It had long been expected that the Buffalo Bills would lose more than they would gain in 2016 NFL free agency, and that has certainly proven to be the case: they've parted ways with or lost eight players thus far, while signing only one free agent of their own.
Which of the eight players the Bills have lost this offseason will prove the hardest to replace, purely from a playing-time perspective? It's an interesting angle in the discussion of team needs, and many of the players that have moved on from Buffalo played significant roles for the team in 2015. Let's run through them.
Nigel Bradham (66.5 snaps per game)
Rex Ryan's defense uses two linebackers on an every-down basis. Bradham's departure to Philadelphia leaves the Bills with a need to add an every-down player, unless they have an unusual workaround in mind.
Today's role-filler: Then-rookie A.J. Tarpley logged the most playing time among Bills reserves last season, with most of his 84 snaps coming in the final two games.
Mario Williams (59.1 snaps per game)
The Bills obviously played their highest-paid edge defender as much as they could throughout his four-year stay in Buffalo. A platoon could replace him, but just like at linebacker, that'd be difficult (and less than ideal) to pull off.
Today's role-filler: When the Bills subbed in a pass rusher in 2015, the man coming off the bench was IK Enemkpali.

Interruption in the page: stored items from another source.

DFT results

Ba3AlO4F in I4/mcm, no. 140; HSE06; computed band gap: 5.52 eV
Fe3Pt4Cu in P4/mmm; r2SCAN; magnetic moment: 1.36 μB/atom
chrysene (C18H12), P = 2 GPa; SCC-DFTB+LJ (tight binding); computed band gap: 2.81 eV [measured: C18H12 (C2/c) at ambient pressure: optical gap = 3.3 eV (20 K, transmission EELS)]
Ta3Pb3C4Ge2 in Pmm2, no. 25; PET-OMAD-S (machine-learned potential); lowest optical phonon at the zone centre (negative if imaginary): -63.88 cm⁻¹
TiIr2 intermetallic in Fd-3m, no. 227; HSE06 (remark: without LO-TO splitting); highest zone-center phonon: 288 cm-1
Ni2Cu3Au3 in P2/m; vdW-DF-cx; magnetic moment: 0.05 μB/atom
Ba4PdCuZn2 intermetallic in P-6m2, no. 187; HSE06+D3(BJ); density of states within about 0.2 eV of the Fermi level: 0.867 states/eV per atom
strontium palladium arsenide SrPdAs in P-6m2, no. 187; LDA (VWN); mean Fermi velocity: 5.575 10⁵ m/s
Ga2S2Te in I41md, no. 109, ε_[100] = +0.5%, uniaxial; DSH; computed smallest direct gap: 3.602 eV
Y3PdIn5 in P-62m; HSE06; density of states within about 0.2 eV of the Fermi level: 0.247 states/eV per atom; shear modulus (Hill average): 50.88 GPa; Young's modulus (Hill average): 124.7 GPa; elastic constant C11: 134.6 GPa; elastic constant C12: 43.38 GPa; elastic constant C13: 49.88 GPa
RhPtAg2Al4 intermetallic in P4mm, no. 99; r2SCAN; density of states within about 0.2 eV of the Fermi level: 0.319 states/eV per atom
AgCuAu3Sn3 intermetallic in P3m1, no. 156, (10-10) plane strained biaxially by +1.5%; PBEsol; density of states within about 0.2 eV of the Fermi level: 0.377 states/eV per atom; mean in-plane stress, positive in tension: 0.946 GPa
cobalt cadmium copper silicide Co6CdCu2Si3 in Cmmm, no. 65; HISS (remark: doubtful: a missing or small moment may come from starting with too little spin, or none); density of states within about 0.4 eV of the Fermi level: 0.253 states/eV per atom
lithium cadmium silicide Li2CdSi in F-43m, no. 216; r2SCAN; electron effective mass: 0.40 m_e
Al5PSb4 in I-4, no. 82, P = 3 GPa; r2SCAN; lattice constant a: 9.395 Å; lattice constant c: 5.947 Å; density: 4.131 g/cm³; mean distance to the nearest neighbour: 2.495 Å
Mn3GeN2 in P63/mmc, no. 194; r2SCAN; density of states within about 0.4 eV of the Fermi level: 0.438 states/eV per atom; spin polarisation near the Fermi level: 11.10 %; largest spin moment on one atom: 3.778 μB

Leodis McKelvin (43.1 snaps per game)
When he returned from injury, McKelvin immediately assumed a large role, whether he was pinch-hitting at safety or subbing in at corner due to injury. That type of versatile depth might be hard to replace.
Today's role-filler: The Bills' defensive coaches like Mario Butler as a reserve, and he's the type of athlete that could straddle the line between corner and safety.
Chris Hogan (38.3 snaps per game)
He may have played far less without an injury in front of him; regardless, Hogan held down a fairly significant part-time role in the Bills' offense over the past two years. His departure to New England leaves a big role up for grabs.
Today's role-filler: In the final two games of the season, street free agent Greg Salas averaged 29.5 snaps per game. He's the easy money here.
Kraig Urbik (27.0 snaps per game)
Buffalo's top interior reserve a year ago played exclusively right guard as an injury fill-in, and did so for a lot of snaps. He was considered the top reserve at both guard positions as well as at center.
Today's role-filler: The only other reserve interior lineman to log playing time last year was Ryan Groy (24 snaps in five games), who has connections to Aaron Kromer.
Stefan Charles (17.7 snaps per game)
He spent a few games on the healthy scratch list, but by and large, Charles filled an important, albeit small, role as a reserve defensive tackle that played snaps to keep the starters fresh.
Today's role-filler: Two late-season roster additions, Jerel Worthy and T.J. Barnes, would seem to have the best shot at replacing Charles right now.
Boobie Dixon (5.6 snaps per game)
More special teams player than anything, Dixon barely saw the field on offense in 2015 - and unless their starting running back is suspended, any fourth running back is unlikely to see much playing time in 2016, either.
Today's role-filler: The only other running back on the roster behind the top three right now is reserve/future signing James Wilder, Jr.
Ron Brooks (4.2 snaps per game)
Like Dixon, Brooks was mostly a special teams loss, although he did see spot playing time in his four years as a deep reserve and injury fill-in. Replacing his above-average athleticism could be challenging that deep on the depth chart.
Today's role-filler: If the Bills want a deep reserve cornerback with special teams ability, veteran reserve/future signing Javier Arenas is a name worth remembering.
What about the Bills' lone free agent signing, you ask? Here's how that move plugged a hole that the team created toward the end of the 2015 regular season.
Matthew Mulligan (16.8 snaps per game)
In his 12 games with the Bills, Mulligan filled a small (and, frankly, boring) role in the Bills' offense as a blocker. The Bills will still be a run-heavy offense in 2016, so they needed to fill this role with a specialist.
Today's role-filler: This specific role is very likely why free agent tight end Jim Dray was signed; he's a blocking specialist that is familiar with Greg Roman's offense.